Bavarian Winter Burger

There are so many different varieties of this kind of burger on Pinterest. I used a Reel vom c.o.l.l.e and made it my own way.



Fleischkäse is a cooked seasoned sausage meat in loafform. It comes in different seasonings and can be fine or more coarse. Slices from this loaf are either eaten cold as deli meat or in thicker pieces hot on breadrolls. The loaf can contain onions or Pizza ingredients or lots of other stuff the butcher thinks about.



It is kind of a second breakfast to have a breadroll with either mustard or ketchup and a warm slice of Fleischkäse.




I used a lye Danish style bread triangle for my bun and cut the meat slice in the same triangle. The sausage meat piece was seasoned with Fajitas seasoning for more umami and went in a pan with oil. The breaded camembert needed the same time in the pan and went in too. A couple of times flipped over and cooked for 7 min on medium high heat.



The bun was toasted on both inner sides in the pan too. Then came the build of thr Bavarian Winter Burger:





Bun - sweet mustard - Fleischkäse - 1 slice American cheese - hot breaded camembert - cranberry sauce (Preiselbeeren) - sweet mustard on bun.

Well, it was nice, but not soo goood. Too much processed food.



  


Friday, 3 January 2025

Soba Noodles with Perilla Oil or Deulgireum Makguksu

A Korean cold noodle salad, a recipe from YT Aaron&Claire.





I bought Perilla oil a while ago. It is high in Omega 3 and healthy. But I haven't used a lot of it yet. The recipe was last week on YT and I thought it the right one for New Years Eve. 



The usual Fondue or Raclette are so boring.     



The preparation is very simple and easy to do in advance.



Ingredients for 2:

200 g Soba noodles

4 hard boiled eggs

2 packages toasted Korean seaweed Sesam or BBQ flavour

2 tbsp toasted sesame seeds

green onion tops

parsley or microgreens

Sauce:

3 1/2 tbsp soy sauce

1 tbsp agave syrup or sugar

1 tbsp Perilla oil

1 tbsp balsamic vinegar

Cook the Soba, drain and wash out the starch, drain very good.

In a mini chopper add seaweed and sesame and blend it fine. Toss over the Soba.

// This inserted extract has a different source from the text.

With r2SCAN+rVV10, we obtain for K3ScBr6 (potassium scandium bromide) in P21/c, no. 14 a ⟨q_Bader⟩(K) of 0.85 e, a ⟨q_Bader⟩(Sc) of 1.94 e and a ⟨q_Bader⟩(Br) of -0.75 e. Calculations on CaIr2In5 intermetallic in Immm, no. 71 with r2SCAN meta-GGA yield a ⟨q_Bader⟩(Ca) of 1.45 e, a ⟨q_Bader⟩(Ir) of -1.43 e and a ⟨q_Bader⟩(In) of 0.28 e. Calculations on NbCuGe (niobium copper germanide) in I4/mmm, no. 139 with r2SCAN meta-GGA yield a ⟨q_Bader⟩(Nb) of 1.00 e, a ⟨q_Bader⟩(Cu) of -0.13 e and a ⟨q_Bader⟩(Ge) of -0.87 e. Calculations on SrAgAl3 in I4mm with r2SCAN meta-GGA yield a ⟨q_Bader⟩(Sr) of 1.35 e, a ⟨q_Bader⟩(Ag) of -1.81 e and a ⟨q_Bader⟩(Al) of 0.15 e. Calculations on Ca2GaSn intermetallic in Amm2, no. 38 with r2SCAN meta-GGA yield a ⟨q_Bader⟩(Ca) of 1.37 e, a ⟨q_Bader⟩(Ga) of -1.19 e and a ⟨q_Bader⟩(Sn) of -1.54 e. Calculations on pyrochlore Y2V2O7 with r2SCAN+U yield a ⟨q_Bader⟩(Y) of 2.26 e, a ⟨q_Bader⟩(V) of 2.26 e and a ⟨q_Bader⟩(O) of -1.29 e. With r2SCAN meta-GGA, we obtain for TlLuBeS3 in Cmcm a ⟨q_Bader⟩(Tl) of 0.69 e, a ⟨q_Bader⟩(Lu) of 1.98 e, a ⟨q_Bader⟩(Be) of 1.67 e and a ⟨q_Bader⟩(S) of -1.45 e. Calculations on TiV2C (titanium vanadium carbide) in Cmcm, no. 63 with r2SCAN meta-GGA yield a ⟨q_Bader⟩(Ti) of 1.15 e, a ⟨q_Bader⟩(V) of 0.36 e and a ⟨q_Bader⟩(C) of -1.88 e. With r2SCAN meta-GGA, we obtain for CoBe4Ga intermetallic in F-43m, no. 216 a ⟨q_Bader⟩(Co) of -1.37 e, a ⟨q_Bader⟩(Be) of 1.42 e and a ⟨q_Bader⟩(Ga) of -0.24 e. Calculations on Zr6CBr12 in R-3 with r2SCAN+rVV10 yield a ⟨q_Bader⟩(Zr) of 1.74 e, a ⟨q_Bader⟩(C) of -2.52 e and a ⟨q_Bader⟩(Br) of -0.66 e. With r2SCAN+rVV10, we obtain for K3La2CeSe6 (potassium lanthanum cerium selenide) in C2/m, no. 12 a ⟨q_Bader⟩(K) of 0.80 e, a ⟨q_Bader⟩(La) of 1.86 e, a ⟨q_Bader⟩(Ce) of 1.82 e and a ⟨q_Bader⟩(Se) of -1.32 e. With r2SCAN meta-GGA, we obtain for Ni2PtZn intermetallic in I4/mmm, no. 139 a ⟨q_Bader⟩(Ni) of 0.14 e, a ⟨q_Bader⟩(Pt) of -0.77 e and a ⟨q_Bader⟩(Zn) of 0.50 e. Calculations on Fe3Rh intermetallic in Fm-3m, no. 225 with r2SCAN meta-GGA yield a ⟨q_Bader⟩(Fe) of 0.29 e and a ⟨q_Bader⟩(Rh) of -0.88 e. Calculations on ScPd6Ga2 in C2/m with r2SCAN meta-GGA yield a ⟨q_Bader⟩(Sc) of 1.64 e, a ⟨q_Bader⟩(Pd) of -0.44 e and a ⟨q_Bader⟩(Ga) of 0.50 e. With r2SCAN meta-GGA, we obtain for Y3Mg7 intermetallic in C2/m, no. 12 a ⟨q_Bader⟩(Y) of 0.94 e and a ⟨q_Bader⟩(Mg) of -0.40 e. Calculations on Mg8NiPt2 intermetallic in Immm, no. 71 with r2SCAN meta-GGA yield a ⟨q_Bader⟩(Mg) of 1.47 e, a ⟨q_Bader⟩(Ni) of -3.84 e and a ⟨q_Bader⟩(Pt) of -3.95 e. Calculations on CuZnP2O7 in P21/c, no. 14 with r2SCAN+U yield a ⟨q_Bader⟩(Cu) of 1.35 e, a ⟨q_Bader⟩(Zn) of 1.48 e, a ⟨q_Bader⟩(P) of 3.89 e and a ⟨q_Bader⟩(O) of -1.52 e. With r2SCAN meta-GGA, we obtain for HgVAsO6 in P312, no. 149 a ⟨q_Bader⟩(Hg) of 1.28 e, a ⟨q_Bader⟩(V) of 2.37 e, a ⟨q_Bader⟩(As) of 2.89 e and a ⟨q_Bader⟩(O) of -1.09 e. With r2SCAN+rVV10, we obtain for C14H16O4 in P-1 a ⟨q_Bader⟩(C) of 0.24 e, a ⟨q_Bader⟩(H) of 0.08 e and a ⟨q_Bader⟩(O) of -1.18 e. With r2SCAN meta-GGA, we obtain for LaInGaSn in Pmmm a ⟨q_Bader⟩(La) of 1.28 e, a ⟨q_Bader⟩(In) of -0.22 e, a ⟨q_Bader⟩(Ga) of -0.45 e and a ⟨q_Bader⟩(Sn) of -0.60 e. Calculations on Cu3Au13 intermetallic in Amm2, no. 38 with r2SCAN meta-GGA yield a ⟨q_Bader⟩(Cu) of 0.41 e and a ⟨q_Bader⟩(Au) of -0.09 e. Calculations on C3HClS3 in P21/c, no. 14 with r2SCAN+rVV10 yield a ⟨q_Bader⟩(C) of -0.31 e, a ⟨q_Bader⟩(H) of 0.16 e, a ⟨q_Bader⟩(S) of 0.31 e and a ⟨q_Bader⟩(Cl) of -0.17 e. Calculations on YAuGa3 intermetallic in I-4m2, no. 119 with r2SCAN meta-GGA yield a ⟨q_Bader⟩(Y) of 1.69 e, a ⟨q_Bader⟩(Au) of -1.14 e and a ⟨q_Bader⟩(Ga) of -0.18 e. Calculations on CuRuO3 (copper ruthenium oxide) in Im-3, no. 204 with r2SCAN+U yield a ⟨q_Bader⟩(Cu) of 1.11 e, a ⟨q_Bader⟩(Ru) of 1.92 e and a ⟨q_Bader⟩(O) of -1.01 e. Calculations on Cs3HICl in P21/m with r2SCAN+rVV10 yield a ⟨q_Bader⟩(Cs) of 0.81 e, a ⟨q_Bader⟩(H) of -0.74 e, a ⟨q_Bader⟩(I) of -0.81 e and a ⟨q_Bader⟩(Cl) of -0.86 e. With r2SCAN meta-GGA, we obtain for Ca2Au3AlGe4 (calcium gold aluminum germanide) in P-4m2, no. 115 a ⟨q_Bader⟩(Ca) of 1.45 e, a ⟨q_Bader⟩(Au) of -1.02 e, a ⟨q_Bader⟩(Al) of 1.64 e and a ⟨q_Bader⟩(Ge) of -0.37 e. With r2SCAN meta-GGA, we obtain for BaSrH2Se in Cmcm, no. 63 a ⟨q_Bader⟩(Ba) of 1.47 e, a ⟨q_Bader⟩(Sr) of 1.48 e, a ⟨q_Bader⟩(H) of -0.74 e and a ⟨q_Bader⟩(Se) of -1.47 e. With r2SCAN meta-GGA, we obtain for Tl2TiCl2F4 in C2/m, no. 12 a ⟨q_Bader⟩(Tl) of 0.85 e, a ⟨q_Bader⟩(Ti) of 2.42 e, a ⟨q_Bader⟩(Cl) of -0.65 e and a ⟨q_Bader⟩(F) of -0.71 e. Calculations on CaMgAgGa2 in I-4m2 with r2SCAN meta-GGA yield a ⟨q_Bader⟩(Ca) of 1.39 e, a ⟨q_Bader⟩(Mg) of 1.50 e, a ⟨q_Bader⟩(Ag) of -0.88 e and a ⟨q_Bader⟩(Ga) of -1.00 e. Calculations on Fe6NiRh5 intermetallic in Immm, no. 71 with r2SCAN meta-GGA yield a ⟨q_Bader⟩(Fe) of 0.63 e, a ⟨q_Bader⟩(Ni) of -0.27 e and a ⟨q_Bader⟩(Rh) of -0.70 e. Calculations on V2GaGe2 (vanadium gallium germanide) in Cmce, no. 64 with r2SCAN meta-GGA yield a ⟨q_Bader⟩(V) of 0.77 e, a ⟨q_Bader⟩(Ga) of -0.35 e and a ⟨q_Bader⟩(Ge) of -0.59 e. Calculations on MgNbRu2 in Fm-3m with r2SCAN meta-GGA yield a ⟨q_Bader⟩(Mg) of 1.59 e, a ⟨q_Bader⟩(Nb) of 1.16 e and a ⟨q_Bader⟩(Ru) of -1.37 e.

In a jar mix the sauce and add it. Chop green onions very fine and add herbs or microgreens.

Mix well and set the halved eggs on top. Keep refrigerated until serving.





 


Thursday, 2 January 2025

Bruschetta "Caprese"

Mozzarella and Cherry tomatoes on their last leg. 



What is a good idea to prepare them? Some bread went in a pan with olive oil and Herbes de Provence and was toasted.

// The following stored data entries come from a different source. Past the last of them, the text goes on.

DFT results

Within HSE06 on r²SCAN+rVV10 geometries, ferroelectric Pca21-phase HfO₂ with uncompensated V_O (1.56% of O sites) ((111) film at +2% biaxial strain, Hf32O63 cell, lowest unconstrained path found for polarization reversal in 32 formula units) (remark: the saddle is unconfirmed) is found to have a computed band gap (at the transition state) of 2.7 eV.

polar Pca2₁ orthorhombic HfO₂ (-1% biaxially strained (111) film, homogeneous polarization reversal along the T-phase path) was studied in HSE06 on r²SCAN+rVV10 geometries, where its computed band gap (at the transition state) equals 6.4 eV.

V/N co-substituted polar orthorhombic Hf₀.₅Zr₀.₅O₂, V at 12.5% of the cation sublattice and N at 6.25% of the anion sublattice (zero external stress, single Hf₁₄Zr₁₄V₄O₆₀N₄ SQS cell, concerted ferroelectric switching by O migration across the cation layers via Pbcm) was studied in HSE06 on r²SCAN+rVV10 geometries, where its computed band gap (at the transition state) equals 2.1 eV.

Within HSE06 on r²SCAN+rVV10 geometries, anatase TiO₂ with 4 Ti replaced by Sn in a supercell of 8 formula units (SQS, no configurational averaging, zero stress, space group: P2221) (remark: not checked against measurements) is found to have a computed band gap of 3.9 eV.

Within HSE06 on r²SCAN+rVV10 geometries, vacancy-compensated B-doped HfO₂ in the antipolar Pbca structure, 6.25% B on cation sites, 1.56% V_O on O sites (fully relaxed, single Hf₃₀B₂O₆₃ SQS) (remark: not checked against measurements) is found to have a computed band gap (counting any defect levels) of 5.5 eV.

single-layer SnSe with the SnS-type structure (biaxial strain of +4%, optimized from a polar starting geometry) was studied in PBEsol with spin-orbit coupling (remark: not checked against measurements), where its computed band gap equals 1.0 eV.

Within HSE06 on r²SCAN+rVV10 geometries, h-BN-like bulk GaN (layers kept flat) with 4.17% cation-site Mg and 4.17% anion-site O substitution (fully relaxed, single Ga₄₆Mg₂N₄₆O₂ SQS) (remark: this method missed its lab check) is found to have a computed band gap (counting any defect levels) of 2.7 eV.

Within r²SCAN+rVV10, an anatase-based superlattice with TiO₂ and GeO₂ layers parallel to the (001) plane (I4̄m2 phase, 1/1 cation-layer periodicity, no external stress) (remark: not checked against measurements) is found to have a computed band gap of 2.8 eV.

Within GGA-PBEsol, antipolar orthorhombic (Pbca) HfO2 with Al on 3.12% of the cation sites, Gd on 3.12% of the cation sites and compensating vacancies on 1.56% of the O sites (stress-free, one quasi-random Hf30AlGdO63 cell) (remark: not checked against measurements; 4f levels left out) is found to have a computed band gap (counting any defect levels) of 4.1 eV.

tetragonal (P42/nmc) HfO2 with Sn on 6.25% of the cation sites (stress-free, one quasi-random Hf30Sn2O64 cell) was studied in HSE (remark: not checked against measurements; the tetragonal cell is distorted, and is tetragonal only on average), where its computed band gap (counting any defect levels) equals 5.8 eV.

Within DFT-LDA, a 3-layer stack of GaS in AbbA BccB CbbC stacking (sites labeled bottom to top, uppercase for anions and lowercase for cations) (remark: not checked against measurements) is found to have a computed band gap of 1.7 eV.

magnesium-doped ZrO₂ in the polar Pca2_1 phase, Mg on 3.12% of cation sites with compensating V_O on 1.56% of O sites ((111)-oriented film at +1% biaxial strain, single Zr₃₁MgO₆₃ special quasirandom structure, lowest unconstrained polarization-switching path found for 32 formula units) was studied in HSE06 on r²SCAN+rVV10 geometries, where its computed band gap (at the transition state) equals 5.5 eV.

polar Pca2₁ ZrO₂ with cation-site fractions of 6.25% Ga and 6.25% Nb (fully relaxed, single Zr₂₈Ga₂Nb₂O₆₄ SQS) was studied in HSE06 on r²SCAN+rVV10 geometries (remark: not checked against measurements), where its computed band gap (counting any defect levels) equals 4.7 eV.

Within HSE06 on r²SCAN+rVV10 geometries, ZrO₂ with the monoclinic P21/c structure, Y acceptors on 12.5% of the cation sublattice, O-site vacancies (3.12%) providing charge compensation (fully relaxed, single Zr₂₈Y₄O₆₂ SQS) (remark: not checked against measurements) is found to have a computed band gap (counting any defect levels) of 5.1 eV.

HfO₂ with the monoclinic P21/c structure, Ca acceptors on 3.12% of the cation sublattice, O-site vacancies (1.56%) providing charge compensation (on a (111) polar-phase template at 0% epitaxial strain, in its own energetically favored orientation, one Hf₃₁CaO₆₃ quasirandom configuration) was studied in HSE06 on r²SCAN+rVV10 geometries (remark: not checked against measurements; the monoclinic phase is strongly distorted), where its computed band gap (counting any defect levels) equals 5.4 eV.

polar orthorhombic (Pca21) Hf0.5Zr0.5O2 ((001) film at 0% biaxial strain, one quasi-random Hf16Zr16O64 cell, lowest unconstrained path found for polarization reversal in 32 formula units) was studied in HSE06 on r²SCAN+rVV10 geometries, where its computed band gap (at the transition state) equals 5.8 eV.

The cherry tomatoes in halves went on top. Seasoned with Bruschetta seasoning and fresh ground pepper and topped with slices of Mozzarella de Buffalo. 

I still have fresh basil in a pot on my window sill that was on my balcony until October. Some of it went on the bread as well. More pepper and a helping of good quality balsamic vinegar de Modena.

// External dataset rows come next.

Simulation summary

compound  symmetry  system  functional  remark  result
cubic indium oxide  -  oxygen–indium divacancy (V_O–V_In), charge 0, spin 1/2, on the In site with 6 O at a mean 2.19 Å, about C1 symmetry, nucleus: In with 6 O at 2.13 to 2.25 Å, 2.25 Å from the atom with the most spin  PBEsol on HSE06 geometries  this charge is never the stable one; the sign means little, as η is near 1  quadrupole coupling eQVzz/h of ¹¹⁵In 140 MHz
rutile-type TiO2 with 2 substitutional Al on the Ti sublattice and 1 vacancy on the O sublattice per 16-formula-unit cell  -  film orientation: (001), biaxial strain: +2%, space group: Cm, configuration: lowest in energy found, axes: ideal rutile cell with a ≤ b  LDA  the same calculation in PBEsol on the r2SCAN+rVV10 structure missed its lab check; the rutile cell can't hold a distortion that may lower it  optical permittivity along a 6.09; optical permittivity along b 6.09; optical permittivity along c 7.68
dissociative ionization of gas-phase SnF4(OH2) by electron impact to give SnF3(OH2)⁺ + F + 2e⁻  -  -  PBE0-D3(BJ)//ωB97X-D3(BJ)  not checked against measurements  thermochemical threshold energy at 0 K 12.84 eV
h-boron nitride  -  Cr at an interstitial site  HSE  a lower state may be missing; this method missed its lab check  highest stable charge 2 e; lowest stable charge -1 e
cubic silicon (Si)  Fd-3m, #227  interstitial tantalum atom at a pure-edge Lomer dislocation, Burgers vector 1/2⟨110⟩, line along ⟨110⟩, glide plane (001), core structure: 5/7 ring, one defect per 15.4 Å of line  r²SCAN  this method missed its lab check; the crystal between the cell's cores is strongly sheared  binding energy to the dislocation (positive if they attract, Fermi level 0.21 eV above the valence band) 1.17 eV; binding energy to the dislocation (positive if they attract, Fermi level 0.54 eV above the valence band) 1.51 eV
isolated neutral S–Cr atom pair  -  positive sign corresponds to δ+ on Cr, lowest electronic state obtained  scalar-relativistic r²SCAN  -  dipole moment (0.2 Å apart) -3.59 D; dipole moment (0.25 Å apart) -1.29 D; dipole moment (0.3 Å apart) -1.67 D; dipole moment (0.35 Å apart) -1.49 D; dipole moment (0.4 Å apart) 0.29 D; dipole moment (0.45 Å apart) 4.37 D
the aqueous cleavage of the Ta-N bond of TaO(OH)2-NHTaO(OH)2 (a cluster model of the oxidised surface of a nitride of Ta) by HF  -  3 further explicit waters, etchant at 1 mol/L, a path on which the metal first binds the new group  ωB97M-V/C-PCM//B3LYP-D4  this method missed its lab check; the change with temperature is unreliable; B3LYP-D4 and ωB97M-V disagree, so the saddle may be misplaced; a lower path may exist; the metal has fewer neighbors than in many solids, so may react far more easily than its film; the metal may hold too few waters; ωB97M-V's barriers on metals are below measured ones; forms with a further bridge, which can be much lower, were left out  log10 of the Eyring rate per bond in s⁻¹ (80 °C, 1 mol/L of etchant) -12.6
transition state of the gas-phase reaction HfCp2Cl2 + HOSiH2OSiH2OH → Hf(OSiH2OSiH2OH)CpCl2 + CpH  -  singlet path; second reactant: a molecular model of a pair of neighbouring silanols; surface modeled: silica  ωB97X-D3(BJ)  -  H-C distance (forming bond) 1.37 Å; H-C Mayer bond order (forming bond) 0.50
Nb3Te4  P63/m  r2SCAN structure  r²SCAN with spin–orbit coupling  without dispersion, so weakly bound layers or chains may lie too far apart  product ρλ of resistivity and mean free path (constant mean free path, along a) 400 ×10⁻¹⁶ Ω m²; product ρλ of resistivity and mean free path (constant mean free path, along c) 17.6 ×10⁻¹⁶ Ω m²; product ρλ of resistivity and mean free path (constant mean free path, from the conductivity's mean over directions) 48.6 ×10⁻¹⁶ Ω m²
an isolated pair of neutral Be and Se atoms  -  lowest electronic state found, relative to the separate atoms  scalar-relativistic r²SCAN  not checked against measurements  interaction energy (0.35 Å apart) 812.7 eV; interaction energy (0.4 Å apart) 593.3 eV; interaction energy (0.45 Å apart) 434.5 eV; interaction energy (0.5 Å apart) 319.7 eV; interaction energy (0.6 Å apart) 179.7 eV; interaction energy (0.7 Å apart) 107.3 eV
hexagonal cobalt (Co)  P63/mmc, #194  randomly distributed C interstitials, 3.1 per 100 host sites, ferromagnetic initial configuration, static lattice, directionally averaged  LDA + Kubo-Greenwood on PBEsol geometries  not checked against measurements; the extrapolation to zero broadening is over 20% unsure; functionals differ widely on it  residual resistivity of one spin channel alone (spin parallel to the starting moments) 19 μΩ cm; residual resistivity of one spin channel alone (spin antiparallel to the starting moments) 39 μΩ cm
gas-phase dissociative ionization e⁻ + Ru(acac)3 → Ru(acac)2 + acac⁺ (rearranged) + 2 e⁻  -  acac: acetylacetonato  ωB97M-V//ωB97X-D3(BJ)  not checked against measurements  thermochemical threshold energy at 0 K 11.47 eV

Absolutely amazing to have this as dinner, with ingredients that were no longer in prime conditions.



Wednesday, 1 January 2025

Thai Beef Curry

My spice Advent calender gave me a package with Thai Curry Powder today. 



I bought some ground beef to cook a Bolognese, but I wanted to use some of my small spiceblend packages. I changed my flavour profile from Italian to Thai in one go. The veggies I used were the same as I would have used in the Bolo. I just added fresh ginger and some lemon juice.



A bag of coconut milk had taken residence on my kitchen counter for a while. This change of plans gave me the reason to use it finally.



For the right Thai flavour fish sauce and oyster sauce were a must. Some palm sugar and lemon juice for balance. The Thai curry flavour package pushed the beef and veggies in the right direction.



Recipe for 4:

500 g ground beef

1 Thai curry spiceblend 15 g

1 tbsp coconut oil

3 green onions, 3 garlic cloves, 1 Thai red chili

1 red bell pepper, 1 carrot, 2 celery stalks

200 ml coconut milk

1/2 lemon

2 tbsp fish sauce, 2 tbsp oyster sauce

1 tsp palm sugar

Pepper

1 hand full roasted cashews and some coconut chips



Heat up the coconut oil in a wok and brown the beef. Pour it through a fine mash sieve to get rid of too much moisture.



Add chopped onion, garlic and chili and give that 2 min. Now in with all the other finely chopped veggies and stir.

The Thai curry seasoning comes next, then fish sauce and oyster sauce. Give it 3 more minutes.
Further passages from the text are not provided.